Weekly editors to the editor from within the Sooke community.

I’m writing to remind your readers that a delegation from Kinder Morgan’s Trans Mountain pipeline expansion project will be addressing the District of Sooke’s Committee of the Whole on Tuesday, April 7 beginning at 7 p.m.

There are approximately 75 seats in council chambers, and I anticipate a full house given the thousands of locals deeply concerned about the potential impacts of increased tanker traffic in the Strait of Juan de Fuca.

Get there early if you want a ringside seat!

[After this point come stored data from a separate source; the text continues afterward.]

r2SCAN + spin-orbit coupling predicts that n-type carriers in TiGe$_2$O$_6$ (space group #15) has a Seebeck coefficient S at T = 600 K and doping concentration 1e+18 cm⁻³ of -782 μV/K, a Seebeck coefficient S at T = 600 K and doping concentration 1e+19 cm⁻³ of -584 μV/K, a Seebeck coefficient S at T = 600 K and doping concentration 1e+20 cm⁻³ of -387 μV/K and a Seebeck coefficient S at T = 600 K and doping concentration 1e+21 cm⁻³ of -201 μV/K.
r2SCAN + spin-orbit coupling gives free holes in ZnBe$_3$Se$_4$ (space group #215) a Seebeck coefficient S at T = 600 K and doping concentration 1e+18 cm⁻³ of 613 μV/K, a Seebeck coefficient S at T = 600 K and doping concentration 1e+19 cm⁻³ of 416 μV/K, a Seebeck coefficient S at T = 600 K and doping concentration 1e+20 cm⁻³ of 228 μV/K and a Seebeck coefficient S at T = 600 K and doping concentration 1e+21 cm⁻³ of 92 μV/K.
HSE06 + spin-orbit coupling predicts that n-type carriers in ordered MgTe$_{0.2}$Se$_{0.8}$ (space group #119) has a Seebeck coefficient S at T = 600 K and doping concentration 1e+18 cm⁻³ of -387 μV/K, a Seebeck coefficient S at T = 600 K and doping concentration 1e+19 cm⁻³ of -198 μV/K and a Seebeck coefficient S at T = 600 K and doping concentration 1e+20 cm⁻³ of -61 μV/K.
HSE06 + spin-orbit coupling gives free holes in ordered Mg$_{0.5}$Cd$_{0.5}$S (space group #115) a Seebeck coefficient S at T = 600 K and doping concentration 1e+18 cm⁻³ of 717 μV/K, a Seebeck coefficient S at T = 600 K and doping concentration 1e+19 cm⁻³ of 519 μV/K, a Seebeck coefficient S at T = 600 K and doping concentration 1e+20 cm⁻³ of 326 μV/K and a Seebeck coefficient S at T = 600 K and doping concentration 1e+21 cm⁻³ of 159 μV/K.
HSE06 + spin-orbit coupling predicts that electrons in CuAlTeS (space group I212121) has a Seebeck coefficient S at T = 600 K and doping concentration 1e+18 cm⁻³ of -410 μV/K, a Seebeck coefficient S at T = 600 K and doping concentration 1e+19 cm⁻³ of -220 μV/K and a Seebeck coefficient S at T = 600 K and doping concentration 1e+20 cm⁻³ of -78 μV/K.
HSE06 + spin-orbit coupling gives n-type carriers in ordered Hg$_{0.5}$Zn$_{0.5}$Se (space group #31) a Seebeck coefficient S at T = 600 K and doping concentration 1e+18 cm⁻³ of -274 μV/K and a Seebeck coefficient S at T = 600 K and doping concentration 1e+19 cm⁻³ of -112 μV/K.
r2SCAN + spin-orbit coupling gives electrons in Bi2Ti2O7 (space group C2/m) a Seebeck coefficient S at T = 600 K and doping concentration 1e+18 cm⁻³ of -631 μV/K, a Seebeck coefficient S at T = 600 K and doping concentration 1e+19 cm⁻³ of -434 μV/K, a Seebeck coefficient S at T = 600 K and doping concentration 1e+20 cm⁻³ of -249 μV/K and a Seebeck coefficient S at T = 600 K and doping concentration 1e+21 cm⁻³ of -109 μV/K.
r2SCAN + spin-orbit coupling predicts that free holes in bismuthinite (Bi$_2$S$_3$) (space group #62) (remark: The undoped crystal's own electrons and holes change the coefficient by 10 μV/K or more up to 10¹⁸ per cm³ at 900 K, and the second set's often at heavier doping and lower temperature too. Those values hang on the gap, and on giving electrons and holes the same relaxation time. r2SCAN usually makes a gap too narrow. HSE06 gives these bands a gap of 1.46 eV) has a Seebeck coefficient S at T = 600 K and doping concentration 1e+18 cm⁻³ of 692 μV/K, a Seebeck coefficient S at T = 600 K and doping concentration 1e+19 cm⁻³ of 494 μV/K, a Seebeck coefficient S at T = 600 K and doping concentration 1e+20 cm⁻³ of 299 μV/K and a Seebeck coefficient S at T = 600 K and doping concentration 1e+21 cm⁻³ of 138 μV/K.
HSE06 + spin-orbit coupling predicts that holes in Bi2SiO5 (space group Cmc21) has a Seebeck coefficient S at T = 600 K and doping concentration 1e+18 cm⁻³ of 693 μV/K, a Seebeck coefficient S at T = 600 K and doping concentration 1e+19 cm⁻³ of 495 μV/K, a Seebeck coefficient S at T = 600 K and doping concentration 1e+20 cm⁻³ of 301 μV/K and a Seebeck coefficient S at T = 600 K and doping concentration 1e+21 cm⁻³ of 132 μV/K.
HSE06 + spin-orbit coupling predicts that electrons in La3AgO6 (space group P2/m) has a Seebeck coefficient S at T = 600 K and doping concentration 1e+18 cm⁻³ of -666 μV/K, a Seebeck coefficient S at T = 600 K and doping concentration 1e+19 cm⁻³ of -468 μV/K, a Seebeck coefficient S at T = 600 K and doping concentration 1e+20 cm⁻³ of -272 μV/K and a Seebeck coefficient S at T = 600 K and doping concentration 1e+21 cm⁻³ of -89 μV/K.
HSE06 + spin-orbit coupling predicts that electrons in Ba3SrCa2Te6 (space group C2/m) has a Seebeck coefficient S at T = 600 K and doping concentration 1e+18 cm⁻³ of -572 μV/K, a Seebeck coefficient S at T = 600 K and doping concentration 1e+19 cm⁻³ of -374 μV/K, a Seebeck coefficient S at T = 600 K and doping concentration 1e+20 cm⁻³ of -187 μV/K and a Seebeck coefficient S at T = 600 K and doping concentration 1e+21 cm⁻³ of -55 μV/K.
HSE06 + spin-orbit coupling gives free holes in In$_2$SiTe (space group #122) a Seebeck coefficient S at T = 600 K and doping concentration 1e+18 cm⁻³ of 536 μV/K, a Seebeck coefficient S at T = 600 K and doping concentration 1e+19 cm⁻³ of 344 μV/K, a Seebeck coefficient S at T = 600 K and doping concentration 1e+20 cm⁻³ of 178 μV/K and a Seebeck coefficient S at T = 600 K and doping concentration 1e+21 cm⁻³ of 69 μV/K.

While the meeting’s format doesn’t allow the public to directly question Kinder Morgan’s representatives, we’re counting on our elected officials to ask some tough questions if and when they get the chance that night. We’d like to know if it’s true that the company’s legal responsibilities to the people of B.C. end the moment an oil tanker leaves the dock.

Why should the people of Sooke trust Kinder Morgan when it has refused to answer hundreds of legitimate questions from interveners during the National Energy Board review?

And does this Texas-based multi-national corporation recognize that it lacks “social license” to pursue the project when our First Nations and hundreds of thousands of residents have publicly challenged the constitutionality of the Trans Mountain review?

Mayor Tait has acknowledged that she doesn’t know if the Kinder Morgan team will stick around on April 7 to hear public comments. Let’s hope they do. More than 70 percent of Sooke voters who cast a ballot on Nov. 15 indicated they were opposed to more offshore tanker traffic.